[Do not merge] Beam 2.56.0rc2 validation
dataplex unit test compile failed due to https://github.com/googleapis/java-bigquery/pull/3130 removed EmptyTableResult
Codecov Report
All modified and coverable lines are covered by tests :white_check_mark:
Project coverage is 40.55%. Comparing base (
499954c) to head (7154d4f).
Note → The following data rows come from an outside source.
Computed properties of ScHfRuCu (F-43m)

ScHfRuCu was modelled from ScHfRuCo (F-43m) by replacing Co by Cu.

r2SCAN: meta-GGA DFT, gave the structure
HSE06: hybrid DFT, relaxed for itself

Computing times, on virtual CPUs of a shared Intel Xeon server
Method | k-points | One run
r2SCAN | 11×11×11 | 56 s on 1 CPU
r2SCAN+rVV10 | 11×11×11 | 40 s on 1 CPU
HSE06 | 9×9×9 | 1.7 min on 6 CPUs
HISS+SOC | 9×9×9 | 3.4 min on 16 CPUs
One run is the wall time to compute the 4-atom cell from scratch, at fixed geometry with those k-points, plus any analysis of its bands, orbitals and charges, which differs between methods.

The plasma energy is the unscreened one, from the bands' slopes on the Fermi surface, which was sampled on a fine grid of its own, and not on the k-mesh. It is not the plasmon's energy, which is shifted by transitions between bands. Among metals that have been measured, Drude fits to optical data mostly come within 10% of such values for simple and noble metals. They are up to about 40% lower for transition metals and their compounds, and lower still for strongly correlated ones. Spin-orbit coupling can matter with Hf: in tests on metals with 5d elements, it lowered the plasma energy by 5% typically and 17% at most. The resistivity is only the part that phonons cause in a perfect, ordered crystal, by the Boltzmann equation with harmonic phonons and no thermal expansion. In tests, half of 74 compounds measured 1.1 to 2 times r2SCAN's value, or 1.2 to 2.1 times PBEsol's, in part from their defects. A quarter measured more, carbides often several times as much, and a few about a third less than was computed. Spin-orbit coupling is left out, and can matter with Hf: in tests with Ta, W, Re, Ir and Pt, leaving it out put the resistivity 4 to 36% low. HSE06 tends to make a metal's bands too wide and its moments too large, so a GGA is often nearer to measurement.

The crystal is cubic (F-43m). Its primitive cell in extended XYZ format, in Å:
4
Lattice="0 3.2214 3.2214 3.2214 0 3.2214 3.2214 3.2214 0" pbc="T T T"
Sc 0 0 0
Cu 4.832 4.832 4.832
Ru 1.611 1.611 1.611
Hf 3.221 3.221 3.221

Formation energy (eV/atom): r2SCAN gives −0.476, HSE06 gives −0.525
Volume per atom (Å³): r2SCAN gives 16.71, HSE06 gives 16.82
Resistivity from phonons at 300 K (mean over directions), in μΩ cm: r2SCAN gives 14.3
Drude plasma energy (mean over directions), in eV: r2SCAN gives 4.67

It has no band gap in r2SCAN. It has none in HSE06 or HISS+SOC either.

At 0 K, r2SCAN finds no imaginary vibration in a supercell of 256 atoms.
Trigonal In2Ga2P3Bi from first principles

This crystal was modelled from In2Ga2P3Sb (R3m; itself made from InP by substitution) by replacing Sb by Bi.

How was it computed?
The geometry is from r2SCAN (500 eV cutoff) under symmetry constraints. Values from PBEsol follow a separate relaxation.

Computing times, on virtual CPUs of a shared AMD EPYC server
Method | k-points | One run
r2SCAN | 10×10×10 | 3.6 min on 1 CPU
PBEsol | 10×10×10 | 1.7 min on 1 CPU
HSE06 | 10×10×10 | 2.1 min on 16 CPUs
HSE12s | 6×6×6 | 68 s on 6 CPUs
One run is the wall time to compute the 8-atom cell from scratch, at fixed geometry with those k-points, plus any analysis of its bands, orbitals and charges, which differs between methods.

The formation energy's elemental references include orthorhombic P. For the thermal conductivity, force constants were fitted to randomly displaced supercells, with k-meshes of their own, for the phonons' Boltzmann equation with three-phonon, four-phonon and isotope scattering. The crystal is perfect, ordered and at its 0 K volume, and conduction and scattering by electrons are left out. With r2SCAN or PBEsol, half of about 90 measured crystals came within a fifth and nine in ten within a factor of 2, not counting the softest and most anharmonic, for which no value is given. Where a gap was too narrow for Born charges, long-range dipole forces are left out, which in tests changed a value by up to about 10%. A random alloy can conduct several times less than an ordered one, and tens of times less if its masses differ widely.

Where are the atoms?
The crystal is trigonal (R3m). Its primitive cell in POSCAR format:
In2Ga2P3Bi
1.0
-4.1719 0 0
2.086 -3.613 0
2.086 1.2043 13.6893
P Ga In Bi
3 2 2 1
Direct
0.3752 0.1876 0.5628
0.8755 0.4378 0.3133
0.375 0.6875 0.0625
0.0089 0.0044 0.0133
0.4895 0.2447 0.7342
0.0001 0.5 0.5001
0.5003 0.7501 0.2504
0.8756 0.9378 0.8134

What does the calculation predict?
Property | Method and value
Formation energy (eV/atom) | r2SCAN gives −0.253, PBEsol gives −0.129
Volume per atom (Å³) | r2SCAN gives 25.79, PBEsol gives 25.50
Mean lattice thermal conductivity at 300 K (W/(m K)) | r2SCAN gives 12.8, PBEsol gives 8.5
Bulk modulus (GPa) | PBEsol gives 61

It has no band gap in r2SCAN. It has none in HSE06 either. The tight-binding model GFN1-xTB has no result, as it failed a test of convergence.

What is known of its stability?
At 0 K, r2SCAN finds no imaginary vibration at the zone centre.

Report is 2 commits behind head on main.
Additional details and impacted files
@@ Coverage Diff @@
## main #1487 +/- ##
============================================
+ Coverage 40.33% 40.55% +0.21%
- Complexity 2729 2775 +46
============================================
Files 727 735 +8
Lines 41531 41759 +228
Branches 4466 4501 +35
============================================
+ Hits 16751 16934 +183
- Misses 23319 23349 +30
- Partials 1461 1476 +15
| Components | Coverage Δ | |
|---|---|---|
| spanner-templates | 56.14% <ø> (+0.43%) |
:arrow_up: |
| spanner-import-export | 65.61% <ø> (+0.02%) |
:arrow_up: |
| spanner-live-forward-migration | 61.23% <ø> (+0.03%) |
:arrow_up: |
| spanner-live-reverse-replication | 42.53% <ø> (+0.02%) |
:arrow_up: |
| spanner-bulk-migration | 70.55% <ø> (+1.12%) |
:arrow_up: |
yaml template job launch failing with
docker: Error response from daemon: manifest for gcr.io/cloud-teleport-testing/2024-04-30-14-32-07_it/yaml-template:latest not found: manifest unknown: Failed to fetch "latest" from request "/v2/cloud-teleport-testing/2024-04-30-14-32-07_it/yaml-template/manifests/latest"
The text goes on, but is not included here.